Moon Jae-in’s Nuclear Pledges Put to the Test

Moon Jae-in’s Nuclear Pledges Put to the Test

Ben Jackson
Ben Jackson

Making sweeping changes to South Korea’s national energy mix was never going to be easy.

Before May’s presidential election, Moon Jae-in and his Minjoo Party promised strong measures to kickstart the move away from nuclear and coal energy. But now that they find themselves in power, will they be able to overcome resistance from South Korea’s notoriously entrenched energy interests and make good on their pledges?

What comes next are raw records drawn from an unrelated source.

Simulation summary

Compound; Symmetry; Method; Result
Ca3Pd2As4; C2/m; r2SCAN; "CIELAB lightness 71; CIE a* 1; CIE b* 0.00; C*ab 1"
UPt; Cmcm; r2SCAN; density of states at the Fermi level with spin-orbit coupling 1.36 per eV per atom
ZrPdZn; Immm; r2SCAN; "absorption cross section per unit volume of a small sphere in water from 400 to 700 nm 14 μm²/μm³; absorption cross section per unit volume of a small sphere in water from 700 to 1350 nm 4.6 μm²/μm³"
Sc4CP2; Pbam, No. 55; r2SCAN; "volume dependence of the magnetic moment, ∂ln m/∂ln V 2.51; incompressibility K 106 GPa"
Computed values

Calculations on a random solid solution of Ca₁.₅Sr₂.₅IrO₆ (space group R3̄c, no. 167) with r2SCAN yield a volume of 14.1 Å^3/atom.
Calculations on C₄H₂N₅NaO (space group P2₁/c, no. 14) with r2SCAN+rVV10 yield a volume of 13.3 Å^3/atom. Experimentally, it has a volume of 13.81 Å³/atom (200 K, diffraction).
Calculations on a random solid solution of MgₓAg₁₋ₓTe (x = 0.938) (space group P6₃mc, no. 186) with r2SCAN+rVV10 yield a volume of 33.3 Å^3/atom.
With r2SCAN+rVV10, we obtain for NaGeP (space group R3m, no. 160) a volume of 21.4 Å^3/atom.
With r2SCAN+rVV10, we obtain for TlBr₃ (space group C2/m, no. 12) a volume of 32.2 Å^3/atom.
With r2SCAN, we obtain for a random solid solution of (TiₓZr₁₋ₓ)₂Cu (x = 0.238) (space group I4/mmm, no. 139) a volume of 18.3 Å^3/atom.
Calculations on Fr₂ZrW₃O₁₂ (space group C2, no. 5) with r2SCAN+U yield a volume of 16.1 Å^3/atom.
Calculations on a random solid solution of AgInₓAl₁₋ₓTe₂ (x = 0.9) (space group I4̄2d, no. 122) with r2SCAN+rVV10 yield a volume of 33.1 Å^3/atom.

First-principles data

Task: estimate the PET-MAD (a learned potential, repeats: 2x2x1) result for a single sulfur hop from O past Si(IV) to the S atom that replaces O in noncrystalline SiO2 (structural model E, site 31, 120° and 120° Si-O-Si linkages).
Answer: energy change ΔE of the diffusion jump -0.921 eV and migration barrier 1.31 eV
compound  space group  method  enthalpy of formation [eV/atom]  measured
HoIr  Pm-3m  optB86b-vdW  -0.89  formation enthalpy -161 kJ/mol (298 K, high temperature calorimetry)
Heusler Pd$_2$ZrSn  -  BEEF-vdW  -0.70  -
cotunnite-type PbBr$_2$  Pnma, #62  vdW-DF2  -1.01  formation enthalpy -278.7 kJ/mol, or -0.9628 eV/atom (standard enthalpy quoted from a thermochemical table)
Lu$_5$Si$_3$  P6$_3$/mcm, #193  r2SCAN+D3  -0.79  -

Crystal & Space group & Functional & Total magnetic moment per atom [μ_B/atom] \\
\hline
ZrNiSiH & P3m1, trigonal & r2SCAN & 0.00 \\
LaNiGe & P6$_{3}$/mmc, hexagonal & r2SCAN & 0.00 \\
At the PBE level, RbNa2BO3 in Pmmn shows an E_f of -1.9 eV/atom.

At the r2SCAN level, BeLi₄N₂ in Cm, No. 8 shows an E_f of -0.6 eV/atom.

At the r2SCAN level, CdBiO₂Br in C2/m, No. 12 shows an E_f of -1.2 eV/atom.

According to r²SCAN+U, Cs2LiFeO4 in I-4 has an E_f of -1.5 eV/atom.

According to r2SCAN, BaCsBr₃ in Cmcm, No. 63 has an E_f of -2.3 eV/atom.

At the r2SCAN level, CuMo2Cl7 in P-1 shows an E_f of -1.1 eV/atom.

According to r2SCAN, VCe₂BaN₅ in Immm, No. 71 has an E_f of -1.3 eV/atom.

At the PBE level, RhLi₂F₇ in Cccm, No. 66 shows an E_f of -2.0 eV/atom.

At the r²SCAN+U level, TiCr₂ZnO₆ in R3, No. 146 shows an E_f of -2.5 eV/atom.

According to PBE, Sn₄Au₅Mg₄ in P4̄3m, No. 215 has an E_f of -0.4 eV/atom.

At the r2SCAN level, In3NbTe4 in I-43m shows an E_f of -0.3 eV/atom.

At the r2SCAN level, BaLaCoO4 in P4/nmm shows an E_f of -2.6 eV/atom.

Simulation summary

CaTi4S8 in R-3m; r2SCAN; heat of formation: -1.71 eV atom⁻¹
intermetallic Y2Au6In in P-3m1, No. 164; r2SCAN; heat of formation: -0.63 eV atom⁻¹
Be2BO3Cl in R-3c, No. 167; r2SCAN; heat of formation: -2.60 eV atom⁻¹
intermetallic ZrCoZn11 in C2/m, No. 12; r2SCAN; heat of formation: -0.14 eV atom⁻¹
CsLiThBr6 in P-31c; r²SCAN+rVV10; heat of formation: -1.92 eV atom⁻¹
YSnOS2 in P4/nmm; r²SCAN+rVV10; heat of formation: -1.97 eV atom⁻¹
intermetallic CaNiCu2Ga4 in R-3m, No. 166; r2SCAN; heat of formation: -0.30 eV atom⁻¹
Fr2TcF7 (francium technetium fluoride) in C2/c, No. 15; r2SCAN; heat of formation: -2.69 eV atom⁻¹
intermetallic Ba4Cu in Pm-3m, No. 221; r2SCAN; heat of formation: 0.04 eV atom⁻¹
Sc5Pt9Si7 (scandium platinum silicide) in P-6, No. 174; r2SCAN; heat of formation: -1.19 eV atom⁻¹
Ca2MgV2O8·2H2O in P-1, No. 2; r2SCAN; heat of formation: -2.42 eV atom⁻¹
BaZnGe (barium zinc germanide) in P63/mmc, No. 194; r2SCAN; heat of formation: -0.59 eV atom⁻¹
Na3CoPd3O8 in C2/m; r²SCAN+U; heat of formation: -1.10 eV atom⁻¹
Th2CP in R-3m, No. 166; r2SCAN; heat of formation: -1.08 eV atom⁻¹
BaAs (barium arsenide) in C2/m, No. 12; r²SCAN+rVV10; heat of formation: -1.26 eV atom⁻¹
SrNb2O6 in P63/mcm; r2SCAN; heat of formation: -3.09 eV atom⁻¹
Ba4AsSe2 in Cmcm; r²SCAN+rVV10; heat of formation: -1.79 eV atom⁻¹
Cs3VF6 in P21/c; r²SCAN+U; heat of formation: -3.15 eV atom⁻¹
SrLa3Ir8 in R3m; r2SCAN; heat of formation: -0.67 eV atom⁻¹
intermetallic Sr2LaAu in Amm2, No. 38; r2SCAN; heat of formation: -0.37 eV atom⁻¹
intermetallic Y2Ni4InGa3 in P-4m2, No. 115; r2SCAN; heat of formation: -0.53 eV atom⁻¹
Rb4AuCl3 (rubidium gold chloride) in Cmmm, No. 65; r²SCAN+rVV10; heat of formation: -1.74 eV atom⁻¹
Y2BC in C2/m; r²SCAN+rVV10; heat of formation: -0.54 eV atom⁻¹
Ca3In2Ga9 in Immm; r2SCAN; heat of formation: -0.38 eV atom⁻¹
intermetallic K2CdTl3 in Cm, No. 8; r2SCAN; heat of formation: -0.17 eV atom⁻¹
La6Al7 in R-3m; r2SCAN; heat of formation: -0.42 eV atom⁻¹
C8H10K2N2Zn in C2/c, No. 15; r²SCAN+rVV10; heat of formation: 0.10 eV atom⁻¹
TlSeO4 in R-3, No. 148; r2SCAN; heat of formation: -0.78 eV atom⁻¹
intermetallic MgAl in I41/a, No. 88; r2SCAN; heat of formation: 0.02 eV atom⁻¹
CsOsH2Br8 in P-1; r²SCAN+rVV10; heat of formation: -0.56 eV atom⁻¹
Y4O in Pm-3m; r2SCAN; heat of formation: -1.15 eV atom⁻¹
Mg6RhPd in I4/mmm; r2SCAN; heat of formation: -0.35 eV atom⁻¹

DFT results

Crystal, Space group, System, Method, Mean atomic volume [Å3/atom], measured
tetragonal Ba3Os2O7, I4/mmm, -, r2SCAN+rVV10, 14.3, -
cubic MgSn4S8, F-43m, -, r2SCAN meta-GGA, 23.6, -
HfFeP, Pnma, no spin, r2SCAN meta-GGA, 13.4, -
orthorhombic CsCuCd2Se3, Ama2, -, HSE06 hybrid DFT, 29.0, -
tetragonal Co2(PO4)F, I41/amd, -, r2SCAN+rVV10, 11.2, -
triclinic MnTcO3, P-1, -, r2SCAN+U, 11.2, -
LaBC2N2, C2/m, -, r2SCAN meta-GGA, 15.0, -
orthorhombic Ta6Si2B, Amm2, -, DFT (PBE), 15.6, -
rhombohedral zirconium trichloride, R-3c, -, r2SCAN+rVV10, 24.9, ZrCl3 (C2/m): volume 40.84 Å³/atom (diffraction)
orthorhombic Sr6NiIn2, Immm, -, r2SCAN meta-GGA, 38.2, -
Li3Co5O10, C2/m, -, r2SCAN+U, 8.9, -
monoclinic vanadium phosphorus trisulfide, C2/m, -, r2SCAN meta-GGA, 20.3, -
brannerite-type magnesium metavanadate, C2/m, -, r2SCAN meta-GGA, 11.2, volume 11.28 Å³/atom (diffraction)
tetragonal MgZnSe2, I-42d, -, r2SCANh, 24.4, -
tetragonal Sc2Hf2Os2Cu, I4mm, -, r2SCAN meta-GGA, 18.0, -
rhombohedral CrAt3, R-3, -, r2SCAN+rVV10, 37.1, -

At lunchtime on Jun. 5, four environmental activists stood in front of the headquarters of the advisory committee on governmental planning in Tongui-dong, a Seoul neighborhood just south of the Blue House, demanding that Moon keep his nuclear manifesto promises.

(The advisory committee, which was unable to confirm its official English name to Korea Exposé at the time of writing, is an exceptional committee established to play the role normally given to a presidential transition committee. The latter does not exist for Moon Jae-in because there was no transition period.)

Key among Moon’s pledges was abandoning the construction of two new units at the Shin-Kori nuclear power complex in the south-eastern city of Ulsan. The two new reactors, units 5 and 6, were due to enter operation in 2021 and 2022, respectively, and would have made Shin-Kori, together with the adjacent Kori complex, into the world’s biggest cluster of nuclear reactors.

Nuclear
‘Delivery starts on May 10’ – A pop-up image from Moon Jae-in’s manifesto website promises delivery from the day after the election. (Source: Moon1st.com)

The activists in Tongui-dong were objecting to the labor union at Korea Hydro & Nuclear Power (KHNP), which operates all of the country’s 25 nuclear reactors.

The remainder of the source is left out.